If, since we pointed it out to you on Monday, you've been following the phenomenon of the girls from Dating a Banker Anonymous, you'll assume that they are full of woe that the boys who kept their lives high-flying and fun are no longer there to provide bottles at clubs, reservations at restaurants, and great economic-boom sex. "Now, many Wall Street wives, girlfriends and, increasingly, exes, are living the curse of cutbacks in nanny hours and reservations at Masa or Megu," mocked the Times in today's article on the ladies. "And that credit card? Canceled." Some readers of the website viewed the women with scorn, others with judgment from on high. And nobody can seem to believe that they may have gotten a book deal (including us, since they were unknowns until Monday). But we would make the slight but important clarification that they're not actually pitying themselves — they're just elucidating a cultural phenomenon.
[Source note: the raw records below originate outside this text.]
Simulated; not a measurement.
{"formula": "PuVCl5", "space_group": "P2_1/m", "property": "relaxed structure and formation energy", "method": {"name": "r²SCAN+U+rVV10 (U = 1 eV on V)", "program": "dft", "known_error": "On oxides and halides with a U in our tests, it missed measured formation enthalpies by 0.03 eV per atom and volumes by 2% on average."}, "notes": ["A learned potential took the relaxation's first steps, and DFT finished it. No distortion of lower symmetry was looked for, except any that an order of spins or orbitals brings, so the crystal may be unstable against one.", "The values with spin–orbit coupling rest on a further run, with no atom moved and the spins started along c. All the others leave it out. With Pa to Cm we haven't tested the coupling's effect on the formation energy against measurement, and it can differ much between functionals and between programs.", "The hull is built from a list of measured and predicted phases of these elements, in the same method. Most of those were relaxed by a learned potential and then loosely by DFT, which in a few left the potential's cell as it was.", "The energies of the metals with a U, and of O₂, F₂ and Cl₂, each have a shift that is fitted to measured formation enthalpies.", "The density takes Pu's mass number as 244.", "A label such as Cl1 counts that element's sites, in the structure's order.", "Our list of phases has no other structure of this formula, so none was compared.", "A partly filled 5f shell has several states in r²SCAN, and a calculation can end in one that is up to 0.1 eV per atom above the lowest, with another gap and another ranking of the magnetic orders.", "The moments on plutonium are the spins alone, without the orbital moment, which opposes the spin and is usually as large or larger. The real moments on plutonium, and their order, may be quite different, or they may vanish. With five 5f electrons plutonium's real moment is about 1 μB at most, and with six it is zero, so a larger spin here doesn't mean a larger real moment.", "Plutonium has no stable isotope, so this crystal is radioactive.", "Its gap is called direct or indirect in the zone of the magnetic cell, which is twice as large as the crystal's primitive cell and folds its bands. r²SCAN puts the filled 5f levels of plutonium too high and the empty ones too low, so the real gap may be much wider than r²SCAN's, as it was by 1.5 to 2 eV in our tests of three dioxides.", "r²SCAN+U+rVV10 can choose the wrong magnetic order, or give one to a crystal that really has none."], "values": {"formation_energy_eV_per_atom": -2.035, "energy_above_hull_meV_per_atom": 49, "band_gap_eV": 0.64, "gap_is_direct": false, "least_direct_gap_eV": 0.66, "density_g_per_cm3": 4.36, "volume_Å3_per_atom": 25.69, "magnetic_order": "antiferromagnetic", "kind_of_order_is_decided_in_this_method": true, "net_moment_μB_per_formula_unit": 0.0, "formation_energy_with_spin_orbit_eV_per_atom": -2.021, "band_gap_with_spin_orbit_eV": 0.65, "dimensions_of_bonding": 2, "is_polar": false, "nearest_neighbours_Å": {"V–Cl": 2.49, "Pu–Cl": 2.69}, "neighbours": {"Pu": "8 Cl at 2.69 to 2.99 Å", "V": "6 Cl (2 at 2.49, 2 at 2.51 and 2 at 2.54 Å) [VCl₆ octahedron, angles 82 to 99°]", "Cl1": "3 Pu (2 at 2.81 and 1 at 2.99 Å)", "Cl2": "3 V (1 at 2.49 and 2 at 2.54 Å)", "Cl3": "2 V at 2.51 Å (99° apart) and 1 Pu at 2.98 Å", "Cl4": "2 Pu at 2.69 Å (90° apart)", "Cl5": "1 V at 2.49 Å and 2 Pu at 2.88 Å"}, "shortest_distances_of_other_pairs_Å": {"V–V": 3.56, "Pu–Pu": 3.82}, "lowest_mixture_of_other_formulas": [{"formula": "PuCl3", "space_group": "P6_3/m", "share_of_atoms": 0.571, "formation_energy_eV_per_atom": -2.43, "structure_is_from": "the Materials Project"}, {"formula": "VCl2", "space_group": "P-3m1", "share_of_atoms": 0.429, "formation_energy_eV_per_atom": -1.623, "structure_is_from": "the Materials Project"}], "energy_above_that_mixture_meV_per_atom": 49}, "structure": {"cell": {"a": 6.97, "b": 3.819, "c": 13.55, "beta": 94.33}, "sites": [["Pu", "2e", 0.1551, 0.25, 0.1453], ["V", "2e", 0.6056, 0.25, 0.6008], ["Cl", "2e", 0.1191, 0.25, 0.9236], ["Cl", "2e", 0.2868, 0.25, 0.5052], ["Cl", "2e", 0.4937, 0.25, 0.2937], ["Cl", "2e", 0.603, 0.25, 0.9103], ["Cl", "2e", 0.9184, 0.25, 0.7026]], "relaxed_in": "r²SCAN+U+rVV10 (U = 1 eV on V)", "before_relaxation": {"source": "a calculated one from the Alexandria database", "space_group": "P2_1/m", "cell": {"a": 7.513, "b": 3.792, "c": 14.653, "beta": 102.48}, "sites": [["Pu", "2e", 0.1691, 0.25, 0.1376], ["V", "2e", 0.5946, 0.25, 0.6063], ["Cl", "2e", 0.1074, 0.25, 0.9315], ["Cl", "2e", 0.3066, 0.25, 0.4864], ["Cl", "2e", 0.5032, 0.25, 0.3085], ["Cl", "2e", 0.5979, 0.25, 0.8967], ["Cl", "2e", 0.8827, 0.25, 0.7186]]}}, "notes_on_the_results": {"notes": ["Through its 8 Cl, Pu shares faces with 2 Pu, and edges with 2 Pu and 2 V. Through its 6 Cl, V shares edges with 2 Pu and 4 V.", "The strongest bonds, judged by their lengths, form layers, and the shortest contact between those is Cl–Cl at 3.39 Å.", "The formation energy is relative to distorted δ-Pu (not its usual form, antiferromagnetic in r²SCAN+rVV10, unlike the real metal), V's fitted energy and Cl₂'s fitted energy.", "Occupations of the d shells' natural orbitals, out of 1 for each spin, with U = 1 eV on V: V, majority 0.99 × 2, 0.98, 0.16, 0.15 and minority 0.13, 0.12, 0.04, 0.03 × 2.", "Spin–orbit coupling changes the gap by at most a third, and on average narrows the direct gaps by under a third of the least one, so the bands are taken not to be inverted by it."]}, "run_times": {"relaxation_and_ground_state": ["The learned potential PET-OMat, first guess at the structure, which DFT may not use (14 atoms): 12 s on 4 vCPUs (AMD EPYC).", "r²SCAN+U+rVV10 single point, 2 runs (14 atoms, 24 k-points, spin-polarised): 3.4 to 4.2 min each on 4 vCPUs (Intel Xeon).", "r²SCAN+U+rVV10 single point, 32 runs (spin-polarised): from 30 s (14 atoms, 72 k-points, light settings) to 4.7 min (14 atoms, 128 k-points) on 16 vCPUs, summing to 52 min.", "r²SCAN+U+rVV10 search for the lowest filling of the orbitals (14 atoms, 8 k-points, spin-polarised, light settings): 6.7 min on 4 vCPUs (Intel Xeon).", "r²SCAN+U+rVV10 relaxation, 12 runs (spin-polarised): from 2.8 min (14 atoms, 112 k-points, 2 steps) to 11 min (14 atoms, 48 k-points, 17 steps) on 16 vCPUs, summing to 80 min.", "r²SCAN+U+rVV10 single point with band energies, 3 runs (28 atoms, spin-polarised): from 52 s (16 k-points, bands at 10 k-points) to 5.7 min (56 k-points, bands at 31 k-points) on 16 vCPUs, summing to 8.9 min.", "r²SCAN+U+rVV10+SOC single point with band energies (28 atoms, 16 k-points, bands at 10 k-points): 23 min on 16 vCPUs (Intel Xeon).", "r²SCAN+U+rVV10+SOC single point with band energies (28 atoms, 16 k-points, with a search for the band edges over many further k-points): 62 min on 32 vCPUs (Intel Xeon).", "Together these used 78 vCPU-hours."]}}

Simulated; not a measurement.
{"formula": "Rb2OsCl6", "space_group": "I4/mmm", "property": "electric field gradients and quadrupole couplings", "method": {"name": "r²SCAN+rVV10", "program": "dft", "known_error": "In our tests on 74 crystals, none a known magnet or with a U, 83 quadrupole couplings lay typically 10% from the measured ones, but small ones can be far off, and in four salts with nearly degenerate d orbitals Fe's Mössbauer splittings were mostly 1.6 to 3 times too large."}, "notes": ["The gradients are for atoms at rest. Vzz is the tensor's principal value of largest size. A coupling is the size of eQVzz/h, for the isotope's tabulated quadrupole moment Q (Stone, IAEA, INDC(NDS)-0833, 2021). A site's number counts its element's sites in the structure's order. The gradients are calculated with harder PAW data than usual, which can change the gradients at elements other than Os by about a tenth.", "Spin–orbit coupling is left out, which can move the gradients at and beside Os. In our tests it moved some heavy elements' by next to nothing, and Bi's in Bi₂Se₃ by over half.", "The gradients are those of the magnetic state, whose order, uneven filling of the orbitals or slight distortion can give a site a gradient or an asymmetry that the structure's symmetry forbids. Where it makes a site's atoms differ, the largest is given. An NQR line leaves out the hyperfine field of that order, which would split it.", "The remaining notes are on the crystal's structure and ground state.", "The ground state's two gaps alone don't show whether spin–orbit coupling has inverted the bands.", "Without a U, the gap in r²SCAN+rVV10 of a compound with moments on an open d shell can be several times too narrow.", "With spin–orbit coupling a gap in r²SCAN+rVV10 is usually too narrow, unless the bands are inverted, so it needn't be nearer the real one than the gap without.", "The magnetic orders were compared without spin–orbit coupling, which is strong on Os, and can change which is lowest.", "r²SCAN+rVV10 can choose the wrong magnetic order, or give one to a crystal that really has none."], "caution": "The crystal's structure or ground state is in some doubt; see the notes after the results.", "values": {"sites": {"Rb": {"Vzz_1e21_V_per_m2": -0.98, "asymmetry": 0.0, "isotope": "87Rb", "quadrupole_coupling_size_MHz": 3.18, "highest_NQR_line_MHz": 1.59}, "Cl1": {"Vzz_1e21_V_per_m2": 15.9, "asymmetry": 0.0, "isotope": "35Cl", "quadrupole_coupling_size_MHz": 31.5, "highest_NQR_line_MHz": 15.7}, "Cl2": {"Vzz_1e21_V_per_m2": 17.4, "asymmetry": 0.29, "isotope": "35Cl", "quadrupole_coupling_size_MHz": 34.4, "highest_NQR_line_MHz": 17.5}}}, "structure": {"cell": {"a": 7.098, "c": 9.418}, "sites": [["Rb", "4d", 0, 0.5, 0.25], ["Os", "2a", 0, 0, 0], ["Cl", "4e", 0, 0, 0.2451], ["Cl", "8h", 0.2349, 0.2349, 0]], "relaxed_in": "r²SCAN+rVV10", "starting_structure": "a calculated one, made by putting other elements into a structure from the Materials Project or the Crystallography Open Database and relaxing it with the learned potential PET-OMat"}, "ground_state": {"method": "r²SCAN+rVV10", "program": "dft", "energy_above_hull_meV_per_atom": 0, "magnetic_order": "antiferromagnetic"}, "notes_on_the_results": {"notes": ["By Löwdin's projections, Os's d orbitals hold 6.36 electrons, and dxy + dx²−y² − (dxz + dyz)/2 − dz² is +0.65, with z along the axis of Vzz. These counts move charge from anions to cations, so they compare only between sites with like neighbours, and to about 0.03 electron. A positive imbalance makes Vzz more positive, but uneven p orbitals, which aren't counted, often outweigh it.", "The remaining notes are on the crystal's structure and ground state.", "The crystal's relaxation began in space group Fm-3m with 9 atoms in the primitive cell, and didn't keep that symmetry.", "By the formula's charges, its Os has four 5d electrons, and in an octahedron spin–orbit coupling usually leaves such an ion with no moment (J = 0). So the real crystal may well have no moments on Os, and no order of them. In our tests K₂OsBr₆ and Ba₂YIrO₆ kept their moments even with the coupling, though both are really non-magnetic (Warzanowski et al., doi:10.1103/PhysRevB.108.125120, 2023; and Hammerath et al., arXiv:1707.06027, 2017)."]}, "run_times": {"this_property": ["r²SCAN+rVV10 single point with electric field gradients (18 atoms, 96 k-points, spin-polarised, 800 eV cutoff): 96 s on 16 vCPUs (Intel Xeon).", "r²SCAN+rVV10 single point (18 atoms, 96 k-points, spin-polarised): 31 s on 16 vCPUs (Intel Xeon).", "Together these used 34 vCPU-minutes."]}}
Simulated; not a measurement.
{"formula": "Cs3Fe2Cl9", "space_group": "P-3m1", "property": "relaxed structure and formation energy", "method": {"name": "r²SCAN+U+rVV10 (U = 2.5 eV on Fe)", "program": "dft", "known_error": "On oxides and halides with a U in our tests, it missed measured formation enthalpies by 0.03 eV per atom and volumes by 2% on average. Its competing phases and elements may have used any of our builds. Put on one zero, their energies agreed within 0.13 meV per atom in nine of ten, but about one magnetic run in fifty ended in another state."}, "notes": ["The hull is built from a list of measured and predicted phases of these elements, in the same method. Most of those were relaxed by a learned potential and then loosely by DFT, which in a few left the potential's cell as it was.", "The energies of the metals with a U, and of O₂, F₂ and Cl₂, each have a shift that is fitted to measured formation enthalpies.", "A label such as Cs1 counts that element's sites, in the structure's order.", "The formation energy is relative to bcc Cs, Fe's fitted energy and Cl₂'s fitted energy.", "A real form can lie above another if it is made at high pressure or temperature. DFT can also misrank two forms, as r²SCAN puts rutile above anatase, and hcp Co above bcc.", "In our tests on five chlorides and bromides, the gap in r²SCAN with a U was up to 1.5 eV too narrow.", "r²SCAN+U+rVV10 can choose the wrong magnetic order, or give one to a crystal that really has none."], "caution": "Some of these results are doubtful; see the notes after them.", "structure": {"cell": {"a": 7.1, "c": 8.819}, "sites": [["Cs", "1a", 0, 0, 0], ["Cs", "2d", "1/3", "2/3", 0.3394], ["Fe", "2d", "1/3", "2/3", 0.8194], ["Cl", "3e", 0.5, 0, 0], ["Cl", "6i", 0.1747, 0.8253, 0.684]], "relaxed_in": "r²SCAN+U+rVV10 (U = 2.5 eV on Fe)", "before_relaxation": {"source": "a calculated one from the Materials Project", "space_group": "P-3m1", "cell": {"a": 7.362, "c": 8.964}, "sites": [["Cs", "1a", 0, 0, 0], ["Cs", "2d", "1/3", "2/3", 0.3306], ["Fe", "2d", "1/3", "2/3", 0.8143], ["Cl", "3e", 0.5, 0, 0], ["Cl", "6i", 0.1788, 0.8212, 0.6847]]}}, "values": {"formation_energy_eV_per_atom": -1.667, "energy_above_hull_meV_per_atom": 29, "band_gap_eV": 2.24, "gap_is_direct": false, "least_direct_gap_eV": 2.31, "density_g_per_cm3": 3.58, "volume_Å3_per_atom": 27.5, "magnetic_order": "antiferromagnetic", "kind_of_order_is_decided_in_this_method": true, "net_moment_μB_per_formula_unit": 0.0, "dimensions_of_bonding": 3, "is_polar": false, "nearest_neighbours_Å": {"Fe–Cl": 2.29, "Cs–Cl": 3.52}, "neighbours": {"Cs1": "12 Cl (6 at 3.52 and 6 at 3.55 Å) [CsCl₁₂ cuboctahedron]", "Cs2": "12 Cl (6 at 3.56, 3 at 3.61 and 3 at 3.63 Å) [CsCl₁₂ cuboctahedron]", "Fe": "6 Cl (3 at 2.29 and 3 at 2.60 Å) [FeCl₆ octahedron, uneven bonds, angles 86 to 95°]", "Cl1": "2 Fe at 2.60 Å (180° apart) and 4 Cs (2 at 3.55 and 2 at 3.63 Å)", "Cl2": "1 Fe at 2.29 Å and 4 Cs (1 at 3.52, 2 at 3.56 and 1 at 3.61 Å)"}, "lowest_mixture_of_other_formulas": [{"formula": "CsFeCl4", "space_group": "Pnma", "share_of_atoms": 0.857, "formation_energy_eV_per_atom": -1.543, "structure_is_from": "the Materials Project"}, {"formula": "CsCl", "space_group": "Pm-3m", "share_of_atoms": 0.143, "formation_energy_eV_per_atom": -2.285, "structure_is_from": "the Materials Project"}], "energy_above_that_mixture_meV_per_atom": -18}, "measured": ["Measured on Cs3Fe2Cl9 (P63/mmc): volume 28.79 Å³/atom (diffraction)."], "notes_on_the_results": {"notes": ["A learned potential took the relaxation's first steps, and DFT finished it. Its relaxation looked for no distortion of lower symmetry, except any that an order of spins or orbitals brings. A separate calculation of its harmonic phonons, in the same method, gave an imaginary mode. That may mean that the crystal would distort at 0 K, but in a metal or a magnet it can also be only an error of that calculation. These values are for the structure as given.", "Through its 6 Cl, Fe shares corners with 3 Fe (Fe–Cl–Fe 180°). That count leaves out Cs.", "The crystal lies 29 meV per atom above another structure of this formula, a measured one (COD 4031468) in space group P6_3/mmc. That structure has a formation energy of −1.696 eV per atom and 28.3 Å³ per atom, and is listed with 28 atoms in its primitive cell. On its own mesh of k-points, that structure's gap is 2.3 eV in r²SCAN+U+rVV10 (a full calculation may find another magnetic order, and a gap that differs by about 1 eV).", "The relaxed crystal is itself among the listed phases, one from the Materials Project, and the Materials Project or the COD lists a sample in its space group.", "Occupations of the d shells' natural orbitals, out of 1 for each spin, with U = 2.5 eV on Fe: Fe, majority 1.00 × 3, 0.99 × 2 and minority 0.33 × 2, 0.10, 0.09 × 2.", "The band gap is indirect, from A to L. The least direct gap lies at A."]}, "run_times": {"relaxation_and_ground_state": ["r²SCAN+U+rVV10 single point, 6 runs (14 atoms): from 6 s (36 k-points, light settings) to 15 s (48 k-points, spin-polarised, light settings) on 4 vCPUs (AMD EPYC), summing to 67 s.", "r²SCAN+U+rVV10 single point, 8 runs (spin-polarised): from 9 s (28 atoms, 18 k-points, light settings) to 16 s (14 atoms, 135 k-points) on 16 vCPUs (AMD EPYC), summing to 95 s.", "r²SCAN+U+rVV10 relaxation (14 atoms, 36 k-points, spin-polarised, 6 steps): 11 s on 16 vCPUs (AMD EPYC).", "r²SCAN+U+rVV10 single point with band energies, 2 runs (14 atoms, 135 k-points, spin-polarised): 16 s (bands at 15 k-points) and 18 s (bands at 26 k-points) on 16 vCPUs (AMD EPYC).", "Together these used 42 vCPU-minutes."]}}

Okay, so we teased them at first, too. The point is, these women obviously don't feel bad for themselves — get a sense of humor, people. It's not that the problems of their "F.B.F.s" (Financial-Guy Boyfriends) are in some way lessening them. They're still on top of the world — they're just having to find new people to date. "When you’re a confident, successful, ambitious woman, it’s really hard to date someone or be attracted to someone who can’t keep up with you," site founder Laney Crowell told Intel. "And the guys are just less able to keep up right now." They mostly just pity the guys who used to be able to fly high with them, see? And they're working to find new people to meet — in fact, Crowell and her co-creator Megan Petrus went to Sundance last week to find a new set of suitors. "But of course we ended up hanging out with finance guys from New York the whole time," Crowell laughed. "It might just be what we’re used to. The dressed-up actor types weren’t really doing it for us."
Okay, so we’d feel a little better defending them if their efforts at branching out didn’t seem so half-hearted. The finance-boy addiction is apparently harder to kick than we would have ever imagined.